Private Schools Left Behind -- Principal's Decision To Take Job Puzzled Muckleshoots At First

AUBURN - The Muckleshoot Tribal School sits on a back road near a burned-out shack and a row of rusting cars. Nearly all of its 80 students live in poverty, and a third suffer from learning disabilities, many caused by fetal alcohol syndrome.

For new Principal Harry Finks - who has run some of the nation's premier private schools, including one President Clinton's daughter, Chelsea, now attends - this tiny school poses perhaps his greatest challenge. It also closes the loop on an educational odyssey that began 33 years ago in a poor village in the Philippines.

For the past two decades, Finks, 56, has been principal at such exclusive institutions as Lakeside School and Bush School in Seattle; Sidwell Friends School in Washington, D.C., where Chelsea Clinton is a student; and, most recently, the prestigious University of Chicago Laboratory Schools.

"I wanted to get back to what is real and not simply be among the handpicked," Finks said in his small office, which is adorned in Native-American art posters.

Tribal members were at first puzzled by Finks' desire to work at their school, said Jim Hopkins, the tribe's education coordinator.

"Teaching here isn't that financially attractive," Hopkins said. "He could've made a lot more at another school."

In fact, Finks said, the tribe pays him about half what he made at his last job in Chicago. And he works in one of the poorest communities in the state, where unemployment is high and the average yearly income is $4,000.

Finks said he intends to bolster academic achievement by using "old-fashioned" teaching methods.

He favors drilling students in reading, writing and math. Though he values creative teaching methods, he said the basics are especially crucial at the tribal school.

"It's the only way students can compete in the real world," he said.

Making their children more competitive is the tribe's goal. Because of the success of the Muckleshoot casino, which is expected to make millions of dollars annually, Hopkins, the education coordinator, is proposing to build a multimillion-dollar school to replace the aging seven-room building. The Tribal Council will decide later this year.

Though he has spent most of his career in exclusive private schools, Finks began his educational journey in a remote impoverished village in the Philippines. There, he and his wife, Kathy, taught English as Peace Corps volunteers in the early 1960s.

"Those two years truly changed our lives," he said. "I realized then that working with children was my calling in life."

When Finks returned to the United States, he taught for five years at an inner-city elementary school in Cleveland. Then, in what Finks called a "fluke," an old friend from the Peace Corps offered him the principal's job at Sidwell Friends.

That began 20 years of private-school service. From Sidwell, Finks went to Bush, where he was principal for three years. He then spent seven years as principal of Lakeside's middle school. Most recently, he ran the University of Chicago Laboratory Schools, a 100-year-old institution where tuition costs $10,000 a year.

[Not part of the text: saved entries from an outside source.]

Calculated properties

Ag2K2GeBr6 (space group C2/m)
functional: r2SCAN+rVV10
electric field gradient Vzz at K: -0.66 ×10²¹ V/m²
quadrupole asymmetry parameter for potassium: 0.11
unsigned quadrupole coupling constant (QCC) of K: 0.967 MHz
position of the highest-frequency peak in the potassium NQR spectrum: 0.484 MHz
electric field gradient Vzz at Ag: 11.1 ×10²¹ V/m²
quadrupole asymmetry parameter for silver: 0.59

SnZn2Rh4Ge (space group P4/mmm)
functional: DFT (r2SCAN)
electric field gradient Vzz at Rh: 2.33 ×10²¹ V/m²
quadrupole asymmetry parameter for rhodium: 0.51
electric field gradient Vzz at Sn: -5.14 ×10²¹ V/m²
quadrupole asymmetry parameter for tin: 0.00
electric field gradient Vzz at Ge: -1.64 ×10²¹ V/m²
quadrupole asymmetry parameter for germanium: 0.00

Ti9ScN9 (space group P-1)
functional: DFT (r2SCAN)
electric field gradient Vzz at Sc: 0.19 ×10²¹ V/m²
quadrupole asymmetry parameter for scandium: 0.22
unsigned quadrupole coupling constant (QCC) of Sc: 1.02 MHz
position of the highest-frequency peak in the scandium NQR spectrum: 0.218 MHz

Al3BaGe2 (space group C2/m)
functional: DFT (r2SCAN)
electric field gradient Vzz at Ba: -3.11 ×10²¹ V/m²
quadrupole asymmetry parameter for barium: 0.42
unsigned quadrupole coupling constant (QCC) of Ba: 17.8 MHz
position of the highest-frequency peak in the barium NQR spectrum: 9.14 MHz

ZrTe3O8 (space group Ia-3)
functional: DFT (r2SCAN)
electric field gradient Vzz at Zr: -0.194 ×10²¹ V/m²
quadrupole asymmetry parameter for zirconium: 0.00
unsigned quadrupole coupling constant (QCC) of Zr: 0.825 MHz
position of the highest-frequency peak in the zirconium NQR spectrum: 0.248 MHz
electric field gradient Vzz at Te: -51.0 ×10²¹ V/m²
quadrupole asymmetry parameter for tellurium: 0.54

GaCoLa3S7 (space group P63)
functional: DFT (r2SCAN)
electric field gradient Vzz at La: -10.4 ×10²¹ V/m²
quadrupole asymmetry parameter for lanthanum: 0.87
unsigned quadrupole coupling constant (QCC) of La: 51.6 MHz
position of the highest-frequency peak in the lanthanum NQR spectrum: 10.2 MHz
electric field gradient Vzz at Co: -9.33 ×10²¹ V/m²
quadrupole asymmetry parameter for cobalt: 0.45

SnIr2Ca2 (space group Immm)
functional: DFT (r2SCAN)
electric field gradient Vzz at Ca: -3.45 ×10²¹ V/m²
quadrupole asymmetry parameter for calcium: 0.60
unsigned quadrupole coupling constant (QCC) of Ca: 3.40 MHz
position of the highest-frequency peak in the calcium NQR spectrum: 0.702 MHz
electric field gradient Vzz at Sn: 23.4 ×10²¹ V/m²
quadrupole asymmetry parameter for tin: 0.74

Th6CoCl15 (space group Im-3m)
functional: r2SCAN+rVV10
electric field gradient Vzz at Co: 0.00 ×10²¹ V/m²
electric field gradient Vzz at Th: -17.4 ×10²¹ V/m²
quadrupole asymmetry parameter for thorium: 0.00
unsigned quadrupole coupling constant (QCC) of Th: 1305 MHz
position of the highest-frequency peak in the thorium NQR spectrum: 392 MHz

TiZrPbRaO6 (space group P4mm)
functional: DFT (r2SCAN)
electric field gradient Vzz at Ra: 0.031 ×10²¹ V/m²
quadrupole asymmetry parameter for radium: 0.00
electric field gradient Vzz at Pb: -4.35 ×10²¹ V/m²
quadrupole asymmetry parameter for lead: 0.00
electric field gradient Vzz at Zr: 13.3 ×10²¹ V/m²
quadrupole asymmetry parameter for zirconium: 0.00

Zn15Rh (space group P-6m2)
functional: DFT (r2SCAN)
electric field gradient Vzz at Rh: -0.57 ×10²¹ V/m²
quadrupole asymmetry parameter for rhodium: 0.00

scheelite-type hafnium(IV) silicate
functional: DFT (r2SCAN)
electric field gradient Vzz at Hf: 2.60 ×10²¹ V/m²
quadrupole asymmetry parameter for hafnium: 0.00
unsigned quadrupole coupling constant (QCC) of Hf: 212 MHz
position of the highest-frequency peak in the hafnium NQR spectrum: 45.4 MHz
electric field gradient Vzz at Si: 3.34 ×10²¹ V/m²
quadrupole asymmetry parameter for silicon: 0.00

UK4O5 (space group P-1)
functional: DFT (r2SCAN)
electric field gradient Vzz at U: -18.0 ×10²¹ V/m²
quadrupole asymmetry parameter for uranium: 0.53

Finks left the Chicago job because he wanted to return to the Seattle area, where he owns a home and hopes to retire someday. Finks applied to the Seattle School District but received the tribal-school offer first. He said he had wanted to work in one of the Seattle district's inner-city schools, seeking an experience similar to his years in Cleveland.

At the Chicago school, one of Finks' greatest achievements was the creation of a library in the city's largest and most violent public-housing complex, the Robert Taylor Homes, said Lucinda Katz, the school's director.

She said Finks inspired his private-school students to collect books, design the layout of the library and rally the community to support it.

"He's a creative visionary in the field of education," said Katz. "He's a warm, compassionate man who was adored by parents, teachers and students."

That could be seen on a recent afternoon. As Finks walked into a room full of second-graders, they swarmed around him, each student pushing a book up to his face.

One crew-cut young boy hugged him at the waist. "Harry, will you read to us?" he begged.

Without a word, Finks took the book and sat on a couch in the classroom. Six children squeezed onto it, with Finks wedged in the middle.

"He's doing a great job," said Michelle Panicola, a special-education teacher who has worked at the school for two years. "He's constantly spending time with the kids. He doesn't hide behind a desk."

Finks would like to see his position filled by a Native American in the future.

"I hope this school one day produces an educator who'll come back to run this school and lead the tribe," he said.